Awesome

Intro

fzero is a grammar-based fuzzer that generates a Rust application inspired by the paper "Building Fast Fuzzers" by Rahul Gopinath and Andreas Zeller. https://arxiv.org/pdf/1911.07707.pdf

You can find the F1 fuzzer here:

https://github.com/vrthra/F1

Usage

Currently this only generates an application that does benchmarking, but with some quick hacks you could easily get the input out and feed it to an application.

Example usage

D:\dev\fzero_fuzz>cargo run --release html.json test.rs test.exe 8
    Finished release [optimized] target(s) in 0.02s
     Running `target\release\fzero.exe html.json test.rs test.exe 8`
Loaded grammar json
Converted grammar to binary format
Optimized grammar
Generated Rust source file
Created Rust binary!

D:\dev\fzero_fuzz>test.exe
MiB/sec:    1773.3719
MiB/sec:    1763.8357
MiB/sec:    1756.8917
MiB/sec:    1757.1934
MiB/sec:    1758.9417
MiB/sec:    1758.9122
MiB/sec:    1758.7352

Concept

This program takes in an input grammar specified by a JSON file. This JSON grammar representation is converted to a binary-style grammar that is intended for interpretation and optimization. A Rust application (source file) is produced by the shape of the input grammar. This then is compiled using rustc to an application for the local machine.

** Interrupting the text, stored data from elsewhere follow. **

Sb 1.668 12.338 8.793
Sb 1.556 5.127 8.935
Sb 12.821 9.27 8.901
Ba 12.219 5.833 9.021
Sb 5.493 1.552 9.21
Ba 2.108 8.58 9.212
Sb 8.856 12.762 9.249
Ba 1.956 1.392 9.295
Ba 5.078 5.067 9.282
Ba 9.304 9.273 9.3
Ba 12.402 12.99 9.289
Hf 7.147 14.342 10.739
Ba 12.231 1.992 12.162
Ba 8.541 5.187 12.224
Sb 8.724 1.628 12.264
Ba 5.847 9.162 12.256
Ba 2.096 12.326 12.291
Sb 5.588 12.693 12.311
Sb 12.22 5.801 12.432
Ba 13.047 9.435 12.438
Ba 1.366 5.106 12.486
Sb 1.577 1.633 12.784
Sb 5.115 5.521 12.772
Sb 2.072 8.811 12.754
Sb 9.33 8.898 12.846
Sb 12.752 12.861 12.811
Ba 5.076 1.957 12.959
Ba 9.26 12.449 12.984
Hf 3.657 7.229 14.368

One interstitial Sb atom (Ba32Hf8Sb33, charge +3), relaxed in r2SCAN+rVV10:
73
Lattice="14.3873 0 0 0 14.3873 0 0 0 14.3873" pbc="T T T"
Hf 10.799 7.193 0
Hf 0 14.384 -0.001
Sb 7.2 14.381 0.006
Ba 9.519 2.192 1.538
Ba 4.876 12.194 1.539
Sb 12.85 1.609 1.612
Sb 9.235 5.592 1.613
Sb 5.162 8.793 1.609
Sb 1.542 12.775 1.613
Sb 2.095 5.576 1.66
Sb 12.303 8.806 1.659
Sb 5.665 1.603 1.99
Ba 13.034 5.136 1.979
Ba 1.357 9.25 1.977
Sb 8.74 12.767 2.016
Ba 2.06 2.095 2.11
Ba 5.808 5.261 2.109
Ba 8.586 9.128 2.123
Ba 12.337 12.288 2.118
Hf 7.199 14.382 3.67
Ba 12.472 1.388 5.112
Sb 8.881 1.599 5.103
Ba 9.325 5.151 5.118
Ba 5.067 9.234 5.12
Sb 5.509 12.786 5.101
Ba 1.919 13.003 5.114
Ba 2.101 5.808 5.231
Ba 12.284 8.579 5.232
Sb 12.815 5.122 5.517
Sb 1.573 9.266 5.513
Sb 1.696 2.069 5.611
Sb 5.607 5.582 5.597
Sb 8.778 8.814 5.608
Sb 12.695 12.323 5.621
Ba 5.21 2.127 5.873
Ba 9.18 12.264 5.88
Hf 0.003 3.6 7.192
Hf 7.194 7.193 7.193
Hf 0.002 10.785 7.195
Ba 9.19 2.12 8.51
Ba 5.212 12.259 8.507
Sb 12.705 2.057 8.77
Sb 8.777 5.575 8.783
Sb 5.614 8.807 8.787
Sb 1.695 12.324 8.769
Sb 1.572 5.124 8.871
Sb 12.823 9.256 8.872
Ba 12.281 5.803 9.157
Ba 2.109 8.579 9.156
Ba 1.921 1.39 9.27
Sb 5.513 1.604 9.275
Ba 5.062 5.155 9.262
Ba 9.327 9.231 9.268
Sb 8.877 12.785 9.287
Ba 12.469 12.998 9.283
Hf 7.189 0.003 10.715
Ba 12.329 2.096 12.273
Ba 8.58 5.262 12.269
Ba 5.808 9.135 12.269
Ba 2.048 12.291 12.271
Sb 8.722 1.615 12.386
Ba 1.35 5.139 12.409
Ba 13.032 9.246 12.413
Sb 5.641 12.79 12.385
Sb 12.291 5.574 12.725
Sb 2.092 8.813 12.727
Sb 1.541 1.61 12.773
Ba 4.872 2.195 12.845
Sb 5.152 5.596 12.769
Sb 9.233 8.796 12.776
Sb 12.835 12.776 12.781
Ba 9.505 12.196 12.851
Hf 3.59 7.194 14.385

One interstitial Sb atom (Ba32Hf8Sb33, charge -1), relaxed in r2SCAN+rVV10:
73
Lattice="14.3873 0 0 0 14.3873 0 0 0 14.3873" pbc="T T T"
Hf 0.017 0.02 0.007
Hf 10.851 7.088 0.08
Ba 9.414 2.142 1.322
Ba 5.134 12.413 1.388
Sb 5.127 8.853 1.578
Sb 1.636 12.789 1.574
Sb 12.878 1.588 1.657
Sb 2.146 5.603 1.74
Sb 12.426 8.726 1.687
Sb 9.155 5.696 1.802
Sb 5.676 1.673 2.013
Ba 1.457 9.303 1.993
Ba 2.167 2.093 2.072
Ba 5.8 5.229 2.132
Ba 12.328 12.262 2.089
Sb 8.867 12.764 2.077
Ba 8.575 9.204 2.181
Ba 13.232 5.195 2.348
Hf 7.247 0.021 3.564
Ba 12.394 1.332 5.067
Sb 8.873 1.587 5.141
Ba 9.238 5.078 5.148
Ba 5.101 9.265 5.096
Sb 5.554 12.792 5.084
Ba 1.979 12.985 5.076
Ba 12.257 8.595 5.224
Ba 2.143 5.78 5.323
Sb 1.597 9.21 5.538
Sb 1.692 2.052 5.566
Sb 12.772 5.078 5.585
Sb 5.576 5.583 5.639
Sb 12.737 12.28 5.589
Sb 8.786 8.781 5.713
Ba 5.241 2.085 5.782
Ba 9.163 12.264 5.835
Hf 0.014 3.524 7.186
Hf 0.017 10.75 7.187
Hf 7.155 7.175 7.258
Ba 5.213 12.21 8.543
Sb 12.688 1.928 8.625
Ba 9.113 2.045 8.578
Sb 8.681 5.511 8.835
Ba 12.183 5.784 8.812
Sb 5.536 8.745 8.836
Sb 1.667 12.286 8.78
Sb 1.503 5.046 8.946
Sb 12.787 9.25 8.852
Sb 5.494 1.521 9.214
Ba 2.052 8.507 9.236
Ba 1.965 1.347 9.298
Sb 8.853 12.71 9.288
Ba 12.389 12.893 9.259
Ba 5.034 5.051 9.356
Ba 9.33 9.145 9.494
Hf 7.147 14.317 10.766
Sb 12.02 6.399 11.935
Ba 12.225 1.775 12.018
Sb 8.688 1.615 12.304
Ba 8.646 5.171 12.334
Ba 5.838 9.121 12.323
Ba 2.107 12.274 12.29
Sb 5.57 12.674 12.318
Ba 13.026 9.498 12.499
Ba 0.95 5.135 12.568
Sb 1.571 1.607 12.762
Sb 5.141 5.494 12.825
Sb 2.034 8.756 12.755
Sb 12.759 12.829 12.814
Ba 5.07 1.967 12.97
Sb 9.217 8.925 13.05
Ba 9.243 12.414 13.028
Sb 11.932 4.394 13.862
Hf 3.602 7.158 14.375

One interstitial Sb atom (Ba32Hf8Sb33, charge -3), loosely relaxed in r2SCAN+rVV10:
73
Lattice="14.3873 0 0 0 14.3873 0 0 0 14.3873" pbc="T T T"
Hf 14.385 0.029 -0.001
Sb 7.161 3.618 0.026
Hf 10.845 7.262 0.012
Ba 5.107 12.445 1.389
Ba 9.367 1.818 1.482
Sb 12.853 1.644 1.623
Sb 5.118 8.938 1.571
Sb 12.398 8.883 1.633
Sb 1.615 12.842 1.588
Sb 9.375 5.646 1.673
Sb 2.007 5.678 1.678
Ba 12.955 5.129 1.973
Ba 1.403 9.356 1.985
Ba 2.117 2.154 2.059
Ba 8.59 9.146 2.093
Ba 12.293 12.315 2.094
Sb 8.784 12.652 2.078
Sb 5.527 1.547 2.165
Ba 5.674 5.398 2.204
Hf 7.186 14.315 3.638
Ba 12.417 1.386 5.101
Ba 9.259 5.049 5.08
Ba 5.098 9.259 5.09
Ba 2.027 13.014 5.066
Sb 8.873 1.527 5.172
Ba 2.08 5.815 5.222
Ba 12.26 8.575 5.164
Sb 5.557 12.69 5.182
Sb 12.791 5.132 5.54
Sb 1.59 9.26 5.534
Sb 1.663 2.073 5.594
Sb 8.775 8.745 5.573
Sb 12.734 12.331 5.601
Sb 5.555 5.55 5.675
Ba 5.225 2.07 5.76
Ba 9.175 12.23 5.794
Hf 0.002 3.598 7.194
Hf 7.194 7.162 7.19
Hf 0 10.793 7.191
Ba 9.161 2.073 8.611
Ba 5.213 12.226 8.582
Sb 8.83 5.574 8.739
Sb 12.729 2.061 8.784
Sb 5.613 8.745 8.805
Sb 12.804 9.246 8.838
Sb 1.654 12.328 8.782
Sb 1.594 5.127 8.86
Sb 5.528 1.521 9.193
Ba 12.301 5.807 9.17
Ba 2.134 8.572 9.213
Sb 8.839 12.689 9.186
Ba 1.977 1.382 9.275
Ba 5.128 5.046 9.314
Ba 9.29 9.255 9.292
Ba 12.363 13.011 9.325
Hf 7.211 14.311 10.733
Sb 8.879 1.533 12.191
Ba 8.712 5.351 12.217
Ba 12.281 2.149 12.319
Ba 5.804 9.142 12.29
Ba 2.104 12.311 12.293
Sb 5.612 12.65 12.293
Ba 1.439 5.129 12.426
Ba 12.995 9.345 12.395
Sb 1.542 1.62 12.747
Sb 5.028 5.64 12.727
Sb 12.389 5.666 12.715
Sb 1.999 8.876 12.741
Sb 9.278 8.92 12.805
Sb 12.766 12.836 12.807
Ba 5.018 1.822 12.869
Ba 9.28 12.428 12.992
Hf 3.549 7.267 14.375

One interstitial Sb atom (Ba32Hf8Sb33, charge +2, atomic moments summing to 0.4 μB), relaxed in r2SCAN+rVV10:
73
Lattice="14.3873 0 0 0 14.3873 0 0 0 14.3873" pbc="T T T"
Hf 10.873 7.31 0.027
Sb 11.259 4.083 0.132
Ba 9.174 1.746 1.34
Ba 5.056 12.412 1.377
Sb 9.218 5.572 1.505
Sb 5.232 8.866 1.568
Sb 1.527 12.885 1.604
Sb 12.864 1.78 1.677
Sb 2.228 5.655 1.738
Sb 12.402 8.823 1.712
Sb 5.614 1.626 2.033
Ba 1.479 9.372 2.01
Ba 2.157 2.134 2.106
Ba 5.755 5.164 2.112
Ba 12.282 12.325 2.115
Sb 8.764 12.679 2.067
Ba 8.612 9.245 2.152
Ba 13.356 5.376 2.375
Hf 7.161 14.344 3.606
Ba 12.395 1.395 5.129
Sb 8.848 1.563 5.093
Ba 9.303 5.049 5.126
Ba 5.111 9.281 5.086
Sb 5.489 12.776 5.122
Ba 1.947 13.036 5.115
Ba 12.274 8.652 5.285
Ba 2.183 5.833 5.362
Sb 1.594 9.272 5.548
Sb 1.663 2.121 5.583
Sb 5.643 5.567 5.577
Sb 8.801 8.767 5.598
Sb 12.715 12.324 5.622
Sb 12.773 5.194 5.653
Ba 5.218 2.085 5.791
Ba 9.145 12.279 5.821
Hf 0.015 3.606 7.214
Hf 7.195 7.18 7.19
Hf 0.012 10.797 7.218
Ba 9.114 2.067 8.552
Ba 5.198 12.241 8.561
Sb 12.686 2.032 8.681
Sb 8.773 5.565 8.776
Sb 5.592 8.755 8.777
Sb 1.661 12.332 8.799
Sb 1.547 5.121 8.942
Sb 12.817 9.26 8.907
Ba 12.238 5.824 9.037
Sb 5.49 1.556 9.218
Ba 2.105 8.58 9.213
Ba 1.963 1.387 9.275
Ba 5.073 5.068 9.277
Ba 9.297 9.276 9.285
Sb 8.847 12.76 9.259
Ba 12.388 12.981 9.271
Hf 7.137 14.341 10.743
Ba 12.233 1.959 12.053
Ba 8.528 5.188 12.212
Ba 5.823 9.174 12.248
Sb 8.723 1.63 12.262
Ba 2.092 12.341 12.288
Sb 5.578 12.7 12.325
Ba 13.052 9.471 12.439
Ba 1.436 5.1 12.483
Sb 12.308 5.788 12.523
Sb 1.571 1.636 12.772
Sb 5.126 5.529 12.79
Sb 2.072 8.824 12.77
Sb 9.311 8.866 12.835
Sb 12.74 12.883 12.818
Ba 5.084 1.955 12.964
Ba 9.244 12.434 12.979
Hf 14.354 0.106 14.382
Hf 3.659 7.244 14.384

One interstitial Sb atom (Ba32Hf8Sb33, charge -2, atomic moments summing to 0.5 μB), relaxed in r2SCAN+rVV10:
73
Lattice="14.3873 0 0 0 14.3873 0 0 0 14.3873" pbc="T T T"
Hf 10.828 7.237 0.012
Sb 6.894 3.461 0.331
Ba 9.447 1.813 1.447
Ba 5.134 12.461 1.357
Sb 12.902 1.651 1.616
Sb 12.39 8.876 1.613
Sb 5.114 8.993 1.551
Sb 1.653 12.863 1.578
Sb 2.017 5.724 1.685
Sb 9.387 5.653 1.725
Ba 2.145 2.2 2.033
Ba 12.969 5.134 1.983
Ba 1.401 9.378 1.975
Sb 8.827 12.65 2.049
Sb 5.568 1.559 2.118
Ba 8.601 9.151 2.09
Ba 12.322 12.313 2.084
Ba 5.659 5.568 2.323
Hf 7.259 14.309 3.614
Ba 12.436 1.383 5.088
Sb 8.902 1.534 5.147
Ba 9.271 5.04 5.117
Ba 5.107 9.296 5.097
Sb 5.533 12.756 5.117
Ba 1.996 13.021 5.061
Ba 2.063 5.82 5.242
Ba 12.262 8.572 5.155
Sb 12.788 5.137 5.544
Sb 1.594 9.267 5.527
Sb 1.683 2.089 5.577
Sb 8.771 8.729 5.58
Sb 12.726 12.324 5.597
Sb 5.537 5.55 5.745
Ba 5.249 2.067 5.751
Ba 9.18 12.216 5.79
Hf 0.006 3.6 7.184
Hf 7.195 7.165 7.229
Hf 14.385 10.787 7.188
Ba 5.216 12.249 8.545
Ba 9.183 2.092 8.581
Sb 12.738 2.05 8.758
Sb 8.785 5.584 8.849
Sb 5.606 8.784 8.785
Sb 12.802 9.238 8.835
Sb 1.658 12.327 8.771
Sb 1.574 5.127 8.869
Ba 1.978 1.384 9.248
Sb 5.551 1.529 9.17
Ba 12.275 5.796 9.178
Ba 2.134 8.568 9.198
Sb 8.85 12.692 9.175
Ba 5.101 5.057 9.318
Ba 9.292 9.247 9.3
Ba 12.371 13.009 9.32
Hf 7.229 14.313 10.717
Sb 8.925 1.498 12.171
Ba 12.317 2.136 12.278
Ba 5.806 9.14 12.259
Ba 2.105 12.309 12.279
Sb 5.625 12.651 12.266
Ba 1.407 5.143 12.427
Ba 8.589 5.163 12.379
Ba 12.982 9.324 12.398
Sb 1.534 1.635 12.723
Sb 12.348 5.632 12.718
Sb 5.012 5.653 12.726
Sb 1.995 8.876 12.72
Ba 4.971 1.803 12.778
Sb 9.248 8.852 12.793
Sb 12.787 12.822 12.808
Ba 9.301 12.38 12.974
Hf 0.022 0.028 14.374
Hf 3.554 7.297 14.365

This doesn't have any constraints on the random number generation as it uses an infinite supply of random numbers. There is no limitation on the output size and the buffer will dynamically grow as the input is created.

Benchmarks

All tests on a single core of a Intel(R) Core(TM) i7-8700 CPU @ 3.20GHz with a turbo clock rate of 4.3 GHz

All numbers in MiB/second.

Benchmark	fzero fuzzer	F1 fuzzer	Speedup
html.json depth=4	5330	1295	4.11x
html.json depth=8	1760	348	5.05x
html.json depth=16	338	195	1.73x
html.json depth=32	218	175	1.25x
html.json depth=64	201	175	1.14x
json.json depth=4	97	97	1.00x
json.json depth=8	79	93	0.84x
json.json depth=16	83	89	0.93x
json.json depth=32	85	88	0.97x
json.json depth=64	85	90	0.94x

Unsafe code

This project uses a small amount of unsafe code to provide the same semantics of extend_from_slice but in a much faster way (over 4x faster). Not quite sure why it's much faster, but if you are uncomfortable with unsafe code, feel free to set SAFE_ONLY to true at the top of src/lib.rs. This will restrict this fuzzer to only generate safe code. I don't think this is necessary but who knows :)

Performance

The performance of this tool is separated into multiple categories. One is the code generation side, how long it takes for the JSON to be compiled into a Rust application. The other is the code execution speeds, which is how fast the produced application can generate inputs.

Code Generation

Code generation vastly outperforms the "Building Fast Fuzzers" paper. For example when generating the code based on the html.json grammar, the F1 fuzzer took over 25 minutes to produce the code. This fuzzer is capable of producing a Rust application in under 10 seconds.

Code execution

This project is on some performance metrics about 20-30% slower than the F1 fuzzer, but these scenarios are rare. However, in most situations we've been about to out-perform F1 by about 30-50%, and in extreme cases (html.json depth=8) we've observed over a 4x speedup.

Differences from the F1 fuzzer

The F1 fuzzer mentions a technique that will resolve to the nearest terminal tokens when stack depth is exceeded. We haven't implemented this technique but I don't think it's a huge impact on the generated inputs. This is something I will look into in the future.

Due to not using globals this can easily be scaled out to multiple threads as all random state and input generation are done in a structure.

There is no use of assembly in this project, and thus it can produce highly-performant fuzzers for any architecture or environment that Rust can compile against (pretty much identical to LLVM's target list).